As we know, our sausage-makers, Onites and Geotrupes alike, place the egg at the lower end of their cylinder, in a cell contrived in the very midst of the mass of foodstuffs. Their rival in the pampas adopts a diametrically opposite method: she places the egg above the victuals, at the upper end of the sausage. In order to feed, the grub does not have to work upwards; on the contrary, it works downwards.

More remarkable still: the egg does not lie immediately on top of the provisions; it is installed in a clay chamber with a wall about one-twelfth of an inch in thickness. This wall forms an hermetically-sealed lid, curves into a cup and then rises and bends over to make a vaulted ceiling.

The germ is thus enclosed in a mineral box, having no connection with the provision-store, which is kept strictly shut. The newborn grub must employ the first efforts of its teeth to break the seals, to cut through the clay floor and to make a trap-door which will take it to the underlying cake.

A rough beginning for the feeble mandible, even though the material to be bored through is a fine clay. Other grubs bite at once into a soft bread which surrounds them on every side; this one, on leaving the egg, has to make a breach in a wall before taking nourishment.

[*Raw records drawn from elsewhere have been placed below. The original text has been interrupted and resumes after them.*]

seven and eight levels), so both probably understate a fall in levels with Ga. Shallow forms may ionise in a larger cell, and are commonest in films with little Ga. We found no measured thermodynamic level or formation energy of this defect in an amorphous film, so those and their trends with composition are unchecked. In crystalline ZnO, r²SCAN makes H on an O site a shallow donor, as is observed. Five of hydrogen's harmonic wavenumbers in crystalline ZnO and In₂O₃ were 5.3% from measured ones in r²SCAN (root mean square, with the stretches' anharmonicity taken out), which just misses our bar of 5%. This defect's two were 8% low and 5% high. HSE06's gap of amorphous InGaZnO₄ is 21% under measured ones, and DD-PBE0's and HISS's are 8 to 9% over."], "members": [{"member": "In:Ga:Zn = 2:1:1, cooled at 10 K/ps", "note": "Over 23 of 24 sites, with a standard error of about 0.08.", "r²SCAN": -0.27, "HSE06": -0.45, "DD-PBE0": -0.84, "HISS": -0.93, "HSE06, relaxed": -0.48}, {"member": "In:Ga:Zn = 1:2:1, cooled at 10 K/ps", "note": "Over 19 of 24 sites, with a standard error of about 0.12.", "r²SCAN": -0.52, "HSE06": -0.72, "DD-PBE0": -1.2, "HISS": -1.2, "HSE06, relaxed": -0.75}], "agreement": {"margin": 0.17, "all methods": {"on_each_member's_sign": {"agree": 2, "disagree": 0}, "on_each_pair's_order": {"agree": 1, "disagree": 0}}, "HSE06 against r²SCAN": {"on_each_member's_sign": {"agree": 2, "disagree": 0}, "on_each_pair's_order": {"agree": 1, "disagree": 0}, "mean_difference": -0.19, "mean_absolute_difference_as_percent_of_the_mean_size": 48.1, "mean_absolute_difference_in_changes_between_members_as_percent_of_their_mean_size": 8.0}, "DD-PBE0 against r²SCAN": {"on_each_member's_sign": {"agree": 2, "disagree": 0}, "on_each_pair's_order": {"agree": 1, "disagree": 0}, "mean_difference": -0.625, "mean_absolute_difference_as_percent_of_the_mean_size": 158.2, "mean_absolute_difference_in_changes_between_members_as_percent_of_their_mean_size": 44.0}, "HISS against r²SCAN": {"on_each_member's_sign": {"agree": 2, "disagree": 0}, "on_each_pair's_order": {"agree": 1, "disagree": 0}, "mean_difference": -0.67, "mean_absolute_difference_as_percent_of_the_mean_size": 169.6, "mean_absolute_difference_in_changes_between_members_as_percent_of_their_mean_size": 8.0}, "HSE06, relaxed against r²SCAN": {"on_each_member's_sign": {"agree": 2, "disagree": 0}, "on_each_pair's_order": {"agree": 1, "disagree": 0}, "mean_difference": -0.22, "mean_absolute_difference_as_percent_of_the_mean_size": 55.7, "mean_absolute_difference_in_changes_between_members_as_percent_of_their_mean_size": 8.0}}}, {"quantity": "the mean over sites of the barrier of the lowest hop found at charge +1 (from H on metal to a hydroxyl), in eV", "methods_and_checks": ["Plane-wave PAW DFT, in periodic amorphous cells of about 72 metal atoms that a learned potential quenched and r²SCAN relaxed. r²SCAN found the structures, and the hybrids are single points there. DD-PBE0 has 1/ε∞ of exact exchange, and HISS is a double range-separated hybrid. \"HSE06, relaxed\" is no single point, but has each structure converged again in HSE06. At each charge DFT relaxed starting structures about the site, and for a full shell that stayed there a learned potential proposed more. The lowest form at the site was taken, which needn't be the lowest in the cell. Where hops were searched, it then settled, step by step, into any lower minimum that it reaches, with its electrons kept, over less than 0.2 eV or before any hop, and values are for the settled form unless they say otherwise. Only forms with the H on metal were searched, and a hydroxyl beside trapped electrons may lie lower. Further electrons count as the defect's if a metal within 4.2 Å of the H has a good share of them, so their trap may be a new bond beside it. Some starts at −1 moved metals or an O by 1 to 3 Å to make room for one, and how fast such a form arises is unknown. A hop moves an O or H by over 1.5 Å to another site, or changes what an H is bonded to. It keeps any trapped electrons all the way, and in r²SCAN has a barrier back of at least 0.15 eV. Its barrier is r²SCAN's highest saddle over the start, with no zero-point energy or correction for images. Where it has several, another may be higher in a hybrid or with its zero-point energy, and so slower. Its end may fall further. A single hop may be undone, so these aren't the activation energies of diffusion. A hop is a site's lowest of its sort in r²SCAN, even where the defect would sooner ionise. A site has no value where none of that sort was converged, so those that have one needn't be typical. Nor has it one in a method in which the hop is shallow, with a filled level at its start or saddle over the conduction edge or within 0.3 eV of it. Two sites that lead to one form count once. The methods share their sites, so they can agree on a difference that is only the sites' scatter, and the margin is only about one standard error of a difference. Against the RPA at the same structures, 36 barriers of defects with H were on average 12% lower in r²SCAN, and 7 to 8% in HSE06 and DD-PBE0, while HISS's scattered by 12%. For 24 of bare vacancies, the root mean square difference was 5% in HSE06 and DD-PBE0, 10% in r²SCAN and 14% in HISS. Converged again in cells eight times as large, in r²SCAN at the lower cutoff, 61 barriers moved by 0.10 eV (root mean square; 12% of their mean), and most where the defect rearranges the film widely. Nine more had saddles whose filled level lay over r²SCAN's conduction edge or within 0.3 eV of it, and at least four of those ionised. Even with their electrons kept at the defect, the nine fell by 25% on average (17% in HSE06 at those structures), and two by over 75%. We found no measured barrier or rate that is known to be this defect's, so these values are unchecked. Models of films' anneals and transistors' drift that were built on like calculations have missed their tests against measurements."], "members": [{"member": "In:Ga:Zn = 2:1:1, cooled at 10 K/ps", "note": "Over 23 of 24 sites, with a standard error of about 0.06.", "r²SCAN": 1.18, "HSE06": 1.25, "DD-PBE0": 1.29, "HISS": 1.49, "HSE06, relaxed": 1.25}, {"member": "In:Ga:Zn = 1:2:1, cooled at 10 K/ps", "note": "Over 24 of 24 sites, with a standard error of about 0.06. In r²SCAN the defect would probably ionise first at 2 of them.", "r²SCAN": 1.25, "HSE06": 1.31, "DD-PBE0": 1.36, "HISS": 1.53, "HSE06, relaxed": 1.31}], "agreement": {"margin": 0.09, "all methods": {"on_each_member's_sign": {"agree": 2, "disagree": 0}, "on_each_pair's_order": {"agree": 0, "disagree": 0, "too_close_to_tell": 1}}, "HSE06 against r²SCAN": {"on_each_member's_sign": {"agree": 2, "disagree": 0}, "on_each_pair's_order": {"agree": 0, "disagree": 0, "too_close_to_tell": 1}, "mean_difference": 0.065, "mean_absolute_difference_as_percent_of_the_mean_size": 5.3, "mean_absolute_difference_in_changes_between_members_as_percent_of_their_mean_size": null}, "DD-PBE0 against r²SCAN": {"on_each_member's_sign": {"agree": 2, "disagree": 0}, "on_each_pair's_order": {"agree": 0, "disagree": 0, "too_close_to_tell": 1}, "mean_difference": 0.11, "mean_absolute_difference_as_percent_of_the_mean_size": 9.1, "mean_absolute_difference_in_changes_between_members_as_percent_of_their_mean_size": null}, "HISS against r²SCAN": {"on_each_member's_sign": {"agree": 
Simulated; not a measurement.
{"formula": "TlTmCdCl6", "space_group": "P-31c", "property": "refractive index and optical absorption", "method": {"name": "r²SCAN+rVV10 by independent particles, moved to HSE06's gap, without excitons, local fields, phonons or spin–orbit coupling", "program": "our DFT code", "known_error": "We have no test with 4f electrons held in the core, and in our tests on 54 other crystals with direct gaps over 1.2 eV, it missed the refractive index measured below the gap by 3% on average."}, "notes": ["If p, d or f levels of Tl form a band edge, spin–orbit coupling mixes them, which can brighten a weak or forbidden transition, though not one that parity forbids, and can shrink the spread between polarisations. The 4f electrons of Tm are held in the core, so every transition from or to them is missing, and the real crystal can absorb light below these onsets.", "The onsets rest on HSE06's gap, which is too narrow in such halides, and leave out excitons, which lower a real edge and so take back part of that error. In our tests on five, that gap lay from 1.5 eV under the measured edge of absorption to 0.3 above it.", "In our tests on five halides of Tl or Pb, HSE06's gap with the coupling was 0.4 to 1.0 eV narrower than the measured one.", "The remaining notes are on the crystal's structure and ground state.", "Tm is calculated as trivalent, with its 4f electrons held in the core, so their moment and levels are left out. Its PAW file is pslibrary's, regenerated with an added f projector that was set by agreement with VASP.", "Tm's empty 4f level may really lie below the conduction band, and narrow the gap.", "The gap in r²SCAN+rVV10 is usually too narrow, unless a real 4f level lies inside it.", "The ground state's values with spin–orbit coupling are our DFT code's without it, plus the changes that VASP finds in r²SCAN, since our DFT code can't add it with our PAW files that hold 4f electrons in the core."], "values": {"refractive_index_at_long_wavelengths": 1.8, "electronic_permittivity": 3.25, "refractive_index_at_589_nm": 1.84, "birefringence_at_long_wavelengths": 0.005, "birefringence_at_589_nm": 0.005, "abbe_number": 31, "onset_of_direct_absorption_at_1_per_μm_eV": 4.99, "onset_above_band_gap_eV": 0.27, "onset_of_direct_absorption_at_10_per_μm_eV": 5.82, "direct_absorption_at_589_nm_per_μm": 0, "efficiency_of_an_ideal_solar_cell_0.5_μm_thick_by_direct_absorption_percent": 0.0}, "structure": {"cell": {"a": 6.812, "c": 13.372}, "sites": [["Tl", "2b", 0, 0, 0], ["Tm", "2c", "1/3", "2/3", 0.25], ["Cd", "2d", "2/3", "1/3", 0.25], ["Cl", "12i", 0.0036, 0.3781, 0.1375]], "relaxed_in": "r²SCAN+rVV10", "starting_structure": "a calculated one from the Alexandria database"}, "ground_state": {"method": "r²SCAN+rVV10", "program": "our DFT code", "energy_above_hull_meV_per_atom": 21, "magnetic_order_without_4f_moments": "none"}, "notes_on_the_results": {"notes": ["Every transition is moved up by 0.65 eV, which makes the least direct gap 4.72 eV, as in HSE06. That is also its band gap.", "The transition across r²SCAN+rVV10's least direct gap, at Γ, is weak: its Kane energy 2|p|²/m is 0.74 eV, as a mean over polarisations (0.00 across c and 2.2 along c). The first transition at that point whose mean Kane energy is 1 eV or more lies 1.08 eV higher.", "Some polarisation reaches 1 per μm at 4.75 eV, and at 5.15 eV all of them do, a spread of 0.40 eV. By axis, it is first reached at 5.15 eV across c and 4.75 eV along c.", "Up to 12 eV, the mean ε₂, smoothed by 0.1 eV, has peaks of 0.53 at 5.4 eV, 3.9 at 6.1 eV, 4.7 at 7.0 eV and 4.4 at 10.0 eV."]}, "run_times": {"this_property": ["Our DFT code, HSE06 single point with band energies (18 atoms, 12 k-points, bands at 3 k-points): 2.1 min on 16 vCPUs (Intel Xeon).", "Our DFT code, r²SCAN+rVV10 single point with independent-particle optics (18 atoms, 48 k-points, 191 bands, k·p interpolation between the k-points): 1.7 min on 4 vCPUs (Intel Xeon).", "Our DFT code, r²SCAN+rVV10 single point with independent-particle optics (18 atoms, 48 k-points, 1 k-point for the optics, 56 empty bands): 47 s on 4 vCPUs (Intel Xeon).", "Together these used 44 vCPU-minutes."]}}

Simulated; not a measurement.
{"material": "amorphous SiO₂/largely crystalline HfO₂ with an oxide layer of 50% Ga and 50% Gd", "family": "dipole layers between amorphous silica and largely crystalline hafnia", "design": {"dopant": "Ga", "codopant": "Gd", "share": 50}, "added_cations_1e14_per_cm2": {"Ga": 3.63, "Gd": 3.63}, "method": "Learned potentials made this structure. NEP89 quenched the two films, and PET-MAD relaxed them, and then, with every mass set to 25 u, melted the middle of the stack at 5000 K, held it at 3200 K for 4.5 ps, cooled it to 1400 K in 9 ps and then to 100 K, and relaxed it. r²SCAN in VASP at 420 eV (PAW, Γ point, dipole correction) then relaxed it for up to 12 steps, towards 0.12 eV/Å. Atoms tagged 0 stayed where the potentials put them, and those tagged 2 moved as one body. A threshold shift is the vacuum step of a blank, which is the same stack with a layer of HfO₂, less this stack's. The learned potential is poor for open 4f shells, so it melted Y in place of Gd, and only the DFT relaxation tells the two apart. There Gd is trivalent, with its 4f electrons held in the core, so their levels are left out of the gap. Our DFT code has no PAW file of Eu, Gd or Yb with 4f in the core, so VASP calculated these cells. The undoped ones are our DFT code's.", "check_against_measurements": "This method missed its check: for six elements, differences between mean shifts were 0.32 V off, where 0.25 was allowed and predicting no change gives 0.44. That supports a large change's direction, and not its size. The other quantities are unchecked. No measured shift was compared for Ga. Measured with Gd alone, in other stacks: about −0.35 V from a cap of unknown dose, though +0.11 V without the gate's silicon overlayer (Caraveo-Frescas et al., Applied Physics Letters, 2012).", "limits": "There is no silicon channel, gate metal or fixed charge, and the layer was put at the interface by hand. The potentials have no explicit long-range electrostatics. PET-MAD's energies favour large dipoles more than r²SCAN's do, so it probably exaggerates differences between layers. The slab's free faces can set its gap. The melt's height is fixed by an assumed volume for each oxide, which the added thickness mostly repeats.", "note": "This is one small glass. Its step scatters from glass to glass by 0.6 to 1.2 V, depending on the layer, so only the mean of many is a prediction. A state's shares are of its weight inside VASP's PAW spheres, and another division would give other shares.", "zero_of_the_shifts": "The blank only adds HfO₂ to HfO₂, which should shift nothing, yet its vacuum step lies 0.26 ± 0.05 V from that of the stack with no layer, for an unknown cause. So the zero of these shifts is unsure by about that much, and those from the blank were mostly more negative than the measured ones. This layer's mean shift is negative from the blank and positive from the stack with no layer, so the calculation doesn't show which way it moves a threshold.", "threshold_shift_of_all_cells_V": {"mean": -0.247, "standard_error": 0.072, "cells": 127, "mean_from_the_stack_with_no_layer": 0.017}, "r2SCAN": {"vacuum_step_hafnia_less_silica_eV": -3.369, "slab_gap_eV": 0.558, "highest_filled_state_shares": {"O": 0.98, "Si": 0.02, "Hf": 0.0, "Ga": 0.0, "Gd": 0.0}, "lowest_empty_state_shares": {"O": 0.18, "Si": 0.0, "Hf": 0.75, "Ga": 0.03, "Gd": 0.04}, "threshold_shift_V": 2.485, "largest_force_left_eV_per_angstrom": 0.204, "dopants": {"Ga": {"effective_coordination_number": 4.07, "oxygen_bond_angstrom": 1.864, "share_of_its_oxygens_on_Si": 0.24, "share_of_its_oxygens_on_Hf": 0.65}, "Gd": {"effective_coordination_number": 4.93, "oxygen_bond_angstrom": 2.278, "share_of_its_oxygens_on_Si": 0.22, "share_of_its_oxygens_on_Hf": 0.67}}, "Si_O_Si_bridges": 44, "oxygens_on_one_Si": 8, "O_O_bonds": 0}, "structure_from_the_learned_potentials": {"cell_angstrom": [10.5, 10.5, 29.0], "elements": "O Si O O O O Si O O O Si O O Si O O Si Si Si O O Si O O O Si Si O Si O O O Si O O Si Si O O Si O Si O Si O O O O Si Si O O Si O O Si O O Si O O O O O O O Si O O O Si O O O Hf O O O O O Hf O O Hf O O Hf O O O Hf O O O Hf O O O Hf O Hf O O O O O O O O O O O Hf O O Hf Hf Hf O O Hf O O Hf Hf Hf Hf Hf Hf Hf O O O Hf Hf Hf O O O O O O Hf O Ga Ga O O Ga Gd O O O Gd O O O O O O Gd O Gd Ga", "tags": "01001000101100110111010010110011010010011000100000010010000101110110111111221222111211221221211221211122211212222211212222212122211111112111121211111111111111111111", "positions_angstrom": [[7.891, 5.193, 6.426], [9.372, 1.837, 10.466], [6.822, 0.282, 8.155], [1.609, 0.13, 8.106], [1.823, 1.472, 10.398], [0.536, 1.276, 5.984], [8.693, 3.921, 7.09], [8.406, 7.182, 8.127], [4.544, 7.481, 10.209], [0.491, 7.145, 8.019], [8.866, 4.642, 10.222], [7.853, 1.761, 9.965], [2.058, 3.404, 5.476], [9.74, 7.282, 9.066], [9.628, 6.099, 10.213], [7.035, 8.759, 9.944], [4.563, 2.6, 8.364], [3.873, 6.464, 11.342], [2.298, 2.874, 13.9], [7.471, 4.681, 11.049], [5.439, 8.671, 7.859], [9.903, 9.424, 11.4], [3.94, 5.146, 5.337], [1.858, 6.798, 5.746], [2.912, 7.212, 12.39], [4.308, 0.776, 6.036], [6.632, 5.482, 12.194], [0.521, 9.196, 12.618], [6.03, 9.64, 9.009], [7.02, 7.79, 5.953], [5.756, 9.203, 12.248], [6.432, 1.127, 12.467], [7.302, 1.797, 8.422], [10.074, 8.66, 9.987], [4.41, 7.724, 5.591], [0.564, 7.515, 6.423], [7.038, 8.476, 11.531], [9.622, 7.086, 5.795], [4.414, 2.258, 5.287], [3.151, 2.025, 11.148], [9.817, 0.633, 11.538], [1.221, 1.483, 8.908], [6.127, 2.892, 8.462], [3.434, 6.524, 6.073], [5.016, 5.566, 12.115], [3.928, 3.719, 7.41], [5.436, 10.142, 5.678], [4.317, 1.161, 7.627], [8.194, 6.815, 6.546], [3.628, 3.622, 5.821], [8.135, 2.38, 7.138], [1.558, 1.441, 14.234], [0.884, 2.815, 6.405], [3.536, 6.479, 7.683], [10.133, 1.428, 9.113], [1.424, 10.497, 6.484], [8.848, 4.271, 8.65], [2.868, 0.084, 5.748], [5.616, 8.594, 6.242], [9.687, 3.365, 10.943], [0.703, 9.109, 6.165], [7.165, 6.996, 12.066], [2.704, 3.043, 12.326], [5.219, 0.043, 10.09], [10.112, 3.799, 6.316], [4.015, 2.604, 9.912], [4.371, 6.216, 9.042], [1.507, 2.741, 7.921], [5.793, 5.603, 8.784], [8.467, 9.093, 12.014], [5.338, 0.201, 11.709], [3.28, 5.501, 10.149], [2.849, 9.259, 14.918], [10.014, 8.875, 19.647], [10.088, 0.615, 22.184], [8.341, 9.999, 21.897], [9.257, 6.348, 15.074], [6.589, 9.677, 23.708], [8.34, 7.276, 21.705], [8.336, 2.026, 21.697], [10.177, 10.159, 17.944], [3.413, 2.899, 18.706], [8.467, 1.773, 14.612], [4.838, 8.53, 23.286], [10.285, 6.24, 19.932], [6.285, 2.932, 18.969], [1.337, 8.531, 23.289], [1.337, 4.753, 21.899], [8.448, 8.853, 17.562], [4.838, 10.0, 21.894], [8.337, 3.277, 23.283], [6.378, 8.456, 19.143], [8.339, 4.751, 21.897], [3.849, 0.801, 12.017], [8.253, 7.647, 19.474], [3.089, 1.984, 23.653], [3.093, 7.236, 23.662], [8.621, 3.693, 18.9], [6.588, 5.864, 22.188], [2.845, 6.047, 19.931], [8.848, 8.294, 15.638], [10.324, 9.766, 15.927], [4.836, 4.752, 21.898], [6.585, 7.236, 23.656], [6.587, 1.985, 23.651], [1.229, 0.934, 17.816], [1.323, 7.24, 14.816], [4.834, 7.277, 21.702], [1.09, 3.934, 19.011], [4.836, 2.026, 21.697], [10.084, 1.983, 23.656], [1.337, 10.001, 21.896], [3.088, 0.615, 22.182], [1.335, 7.279, 21.707], [8.41, 6.166, 18.183], [8.162, 1.86, 19.591], [8.339, 8.529, 23.288], [2.918, 4.78, 18.398], [3.087, 9.677, 23.709], [1.334, 2.028, 21.699], [4.836, 3.277, 23.283], [10.09, 9.676, 23.712], [10.085, 7.234, 23.665], [1.302, 7.82, 19.756], [10.087, 5.867, 22.191], [1.506, 1.972, 19.476], [1.336, 3.279, 23.285], [6.59, 0.614, 22.181], [3.087, 5.867, 22.19], [0.588, 5.436, 15.379], [10.169, 4.354, 16.783], [4.832, 5.531, 18.322], [3.034, 0.825, 20.123], [6.76, 4.831, 18.482], [2.518, 7.911, 16.42], [4.812, 1.49, 19.36], [6.587, 4.425, 23.711], [6.649, 6.112, 20.091], [3.124, 8.553, 19.84], [10.101, 1.083, 19.947], [7.101, 4.488, 16.49], [10.087, 4.424, 23.713], [4.687, 7.383, 19.484], [3.086, 4.425, 23.713], [7.015, 0.622, 14.116], [7.345, 5.804, 15.194], [8.166, 9.657, 14.463], [6.923, 7.506, 15.783], [2.005, 8.33, 13.43], [3.61, 0.844, 15.682], [1.226, 4.086, 14.185], [8.638, 1.1, 17.759], [4.255, 7.994, 17.39], [10.163, 0.459, 14.046], [2.121, 5.822, 16.826], [5.685, 0.24, 15.308], [1.186, 8.413, 17.76], [3.518, 2.841, 14.961], [7.033, 4.946, 13.666], [4.672, 0.455, 17.716], [6.072, 9.261, 17.02], [6.61, 0.662, 20.064], [8.576, 2.877, 16.424], [9.983, 4.922, 18.622]]}, "structure_after_r2SCAN": {"cell_angstrom": [10.5, 10.5, 29.0], "elements": "O Si O O O O Si O O O Si O O Si O O Si Si Si O O Si O O O Si Si O Si O O O Si O O Si Si O O Si O Si O Si O O O O Si Si O O Si O O Si O O Si O O O O O O O Si O O O Si O O O Hf O O O O O Hf O O Hf O O Hf O O O Hf O O O Hf O O O Hf O Hf O O O O O O O O O O O Hf O O Hf Hf Hf O O Hf O O Hf Hf Hf Hf Hf Hf Hf O O O Hf Hf Hf O O O O O O Hf O Ga Ga O O Ga Gd O O O Gd O O O O O O Gd O Gd Ga", "tags": "01001000101100110111010010110011010010011000100000010010000101110110111111221222111211221221211221211122211212222211212222212122211111112111121211111111111111111111", "positions_angstrom": [[7.891, 5.193, 6.426], [9.35, 1.892, 10.404], [6.822, 0.282, 8.155], [1.609, 0.13, 8.106], [1.757, 1.528, 10.425], [0.536, 1.276, 5.984], [8.693, 3.921, 7.09], [8.406, 7.182, 8.127], [4.506, 7.506, 10.191], [0.491, 7.145, 8.019], [8.869, 4.674, 10.2], [7.832, 1.793, 9.955], [2.058, 3.404, 5.476], [9.74, 7.282, 9.066], [9.653, 6.119, 10.228], [7.048, 8.845, 10.016], [4.563, 2.6, 8.364], [3.825, 6.473, 11.267], [2.052, 3.169, 13.756], [7.468, 4.728, 10.99], [5.439, 8.671, 7.859], [9.822, 9.456, 11.321], [3.94, 5.146, 5.337], [1.858, 6.798, 5.746], [2.877, 7.207, 12.354], [4.308, 0.776, 6.036], [6.554, 5.477, 12.086], [0.512, 9.314, 12.451], [6.03, 9.64, 9.009], [7.02, 7.79, 5.953], [5.717, 9.304, 12.272], [6.313, 1.276, 12.197], [7.302, 1.797, 8.422], [9.978, 8.696, 9.927], [4.41, 7.724, 5.591], [0.564, 7.515, 6.423], [6.99, 8.517, 11.592], [9.622, 7.086, 5.795], [4.414, 2.258, 5.287], [3.103, 2.09, 11.133], [9.693, 0.644, 11.454], [1.221, 1.483, 8.908], [6.127, 2.892, 8.462], [3.434, 6.524, 6.073], [4.944, 5.571, 12.086], [3.928, 3.719, 7.41], [5.436, 10.142, 5.678], [4.317, 1.161, 7.627], [8.194, 6.815, 6.546], [3.628, 3.622, 5.821], [8.135, 2.38, 7.138], [1.372, 1.693, 14.07], [0.884, 2.815, 6.405], [3.536, 6.479, 7.683], [10.122, 1.446, 9.078], [1.424, 10.497, 6.484], [8.848, 4.271, 8.65], [2.868, 0.084, 5.748], [5.616, 8.594, 6.242], [9.679, 3.392, 10.937], [0.703, 9.109, 6.165], [7.058, 7.028, 12.132], [2.715, 3.172, 12.274], [5.082, -0.018, 10.021], [10.112, 3.799, 6.316], [4.002, 2.589, 9.906], [4.424, 6.195, 9.007], [1.507, 2.741, 7.921], [5.833, 5.602, 8.828], [8.474, 9.052, 12.124], [5.226, 0.237, 11.607], [3.27, 5.489, 10.098], [2.664, 9.432, 14.717], [9.712, 8.956, 19.348], [9.737, 0.723, 21.821], [7.99, 10.107, 21.534], [8.996, 6.496, 14.836], [6.238, 9.785, 23.345], [7.988, 7.383, 21.342], [7.985, 2.133, 21.334], [9.867, 10.237, 17.654], [3.075, 2.971, 18.352], [8.363, 1.918, 14.265], [4.487, 8.637, 22.923], [9.94, 6.329, 19.602], [5.957, 3.026, 18.693], [0.986, 8.639, 22.926], [0.986, 4.86, 21.536], [8.187, 8.917, 17.29], [4.486, 10.108, 21.531], [7.986, 3.384, 22.92], [6.078, 8.566, 18.793], [7.987, 4.858, 21.534], [3.75, 0.827, 12.0], [7.936, 7.749, 19.124], [2.738, 2.092, 23.29], [2.741, 7.343, 23.299], [8.294, 3.777, 18.6], [6.237, 5.972, 21.825], [2.512, 6.123, 19.576], [8.522, 8.421, 15.352], [10.037, 9.807, 15.64], [4.484, 4.86, 21.535], [6.234, 7.344, 23.293], [6.236, 2.092, 23.288], [0.862, 1.089, 17.467], [1.126, 7.371, 14.556], [4.483, 7.384, 21.339], [0.777, 4.037, 18.693], [4.484, 2.133, 21.334], [9.733, 2.091, 23.293], [0.986, 10.108, 21.533], [2.736, 0.723, 21.819], [0.983, 7.386, 21.344], [8.069, 6.241, 17.874], [7.814, 1.945, 19.229], [7.988, 8.636, 22.925], [2.607, 4.862, 18.038], [2.735, 9.785, 23.346], [0.983, 2.136, 21.336], [4.485, 3.384, 22.92], [9.738, 9.783, 23.349], [9.734, 7.341, 23.302], [0.999, 7.879, 19.402], [9.736, 5.974, 21.828], [1.171, 2.089, 19.124], [0.985, 3.386, 22.922], [6.238, 0.721, 21.818], [2.735, 5.974, 21.827], [0.307, 5.62, 15.078], [9.885, 4.475, 16.453], [4.501, 5.603, 18.0], [2.68, 0.936, 19.786], [6.422, 4.911, 18.194], [2.237, 8.075, 16.156], [4.469, 1.604, 19.06], [6.236, 4.532, 23.348], [6.29, 6.236, 19.757], [2.807, 8.61, 19.513], [9.763, 1.175, 19.61], [6.727, 4.579, 16.242], [9.736, 4.532, 23.35], [4.393, 7.484, 19.096], [2.735, 4.532, 23.35], [6.795, 0.912, 13.892], [7.071, 5.904, 14.965], [7.638, 9.853, 14.48], [6.616, 7.576, 15.526], [1.939, 8.423, 13.213], [3.315, 1.136, 15.498], [0.891, 4.318, 13.81], [8.292, 1.171, 17.422], [3.985, 8.094, 17.085], [10.061, 0.595, 13.811], [1.741, 6.018, 16.615], [5.434, 0.761, 15.12], [0.921, 8.631, 17.485], [3.089, 3.267, 15.004], [6.963, 4.851, 13.54], [4.342, 0.523, 17.469], [5.812, 9.452, 16.618], [6.264, 0.763, 19.736], [8.26, 3.013, 16.072], [9.657, 5.008, 18.282]]}, "run_times": ["melt and quench of 2 cells with the learned potential PET-MAD, 64 runs (164 atoms): 2,057 to 6,006 s each on 4 vCPUs (AMD EPYC, Intel Xeon).", "r²SCAN relaxation in VASP, 128 runs (164 atoms): 803 to 10,857 s each on 16 vCPUs (AMD EPYC, Intel Xeon).", "HSE06 single point in VASP, 4 runs (164 atoms): 1,574 to 2,315 s each on 16 vCPUs (AMD EPYC, Intel Xeon)."]}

Of what use are these obstacles? I do not doubt that they have their purpose. If the grub is born at the bottom of a closed pot, if it has to chew through brick to reach the larder, I feel sure that certain conditions of its well-being demand this. But what conditions? To become acquainted with them would call for an examination on the spot; and all the data that I possess are a few nests, lifeless things very difficult to interrogate. However, it is possible to catch a glimpse of one or two points.

The Gromphas' burrow is shallow; those little cylinders, her loaves, are greatly exposed to drought. Over there, as here, the drying up of the victuals constitutes a mortal danger. To avert this peril, by far the most sensible course is to enclose the food in absolutely shut vessels.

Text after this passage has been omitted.